Venice, the Return of the Bucintoro on Ascension Day measures 86 x 13 cm, making it larger than any other significant Canaletto work to hit the auction block over the last two decades. Christie’s made no secret of its high hopes for the painting; before the sale, the house’s King Street HQ was draped in a massive reproduction of the work.

“A couple of art advisors told me after the sale that it was so great to see a really important work soaring at auction—that’s why we have hundreds of people in the room for these sales. Last night the room was packed to the rafters,” Andrew Fletcher, Christie’s global head of Old Masters, told ARTnews. “It gives everyone a real rush, and it gives the market a real injection of energy—it’s important for that to happen publicly.”

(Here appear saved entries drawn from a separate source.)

Relaxed point defects in AlTaO4 (Pbcn)

Each is one defect in a periodic cell, named by the atoms that it adds and removes. Nearby atoms may have rearranged, and its site needn't be the most stable one. Unless it was free, the lattice is the bulk crystal's, which may come from another functional.

One Al vacancy (Al15O64Ta16, charge +3), loosely relaxed in r2SCAN:
95
Lattice="0 0 -9.5181 8.9454 0 -4.7591 0 -11.2861 0" pbc="T T T"
O 7.656 -10.762 -13.208
Al 6.779 -5.032 -13.047
O 7.807 -6.367 -12.266
O 7.698 -3.536 -12.295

The painting has been auctioned only twice before: first in 1751, and then in 1993, when the consignor acquired it for £7.5 million ($10.2 million) at Ader Tajan in Paris. At the time, it was the most expensive Old Masters painting ever sold in France.

The collector who consigned the work in 1993 also sold Grand Canal from Palazzo Balbi to the Rialto, the work’s pendant, for what had been Canaletto’s auction record until now.

Christie’s Old Masters evening sale and the concurrent Exceptional Sale brought in a combined £60.8 million with fees ($83.6 million). Maja Markovic, Christie’s head of the Old Masters evening sale, said in a statement: “This evening represents a landmark for Christie’s London, achieving the highest sell-through rate by value in the history of our Old Masters sales (99 percent), and the strongest sell-through rate by lot since 2012 (87 percent).”

The £31.9 million result for Canaletto’s Venice view now stands as the second-highest price for an Old Masters work sold at Christie’s London, surpassed only by Rubens’s Lot and His Daughters (circa 1613), which sold for £44.8 million with fees ($61.5 million) in 2016.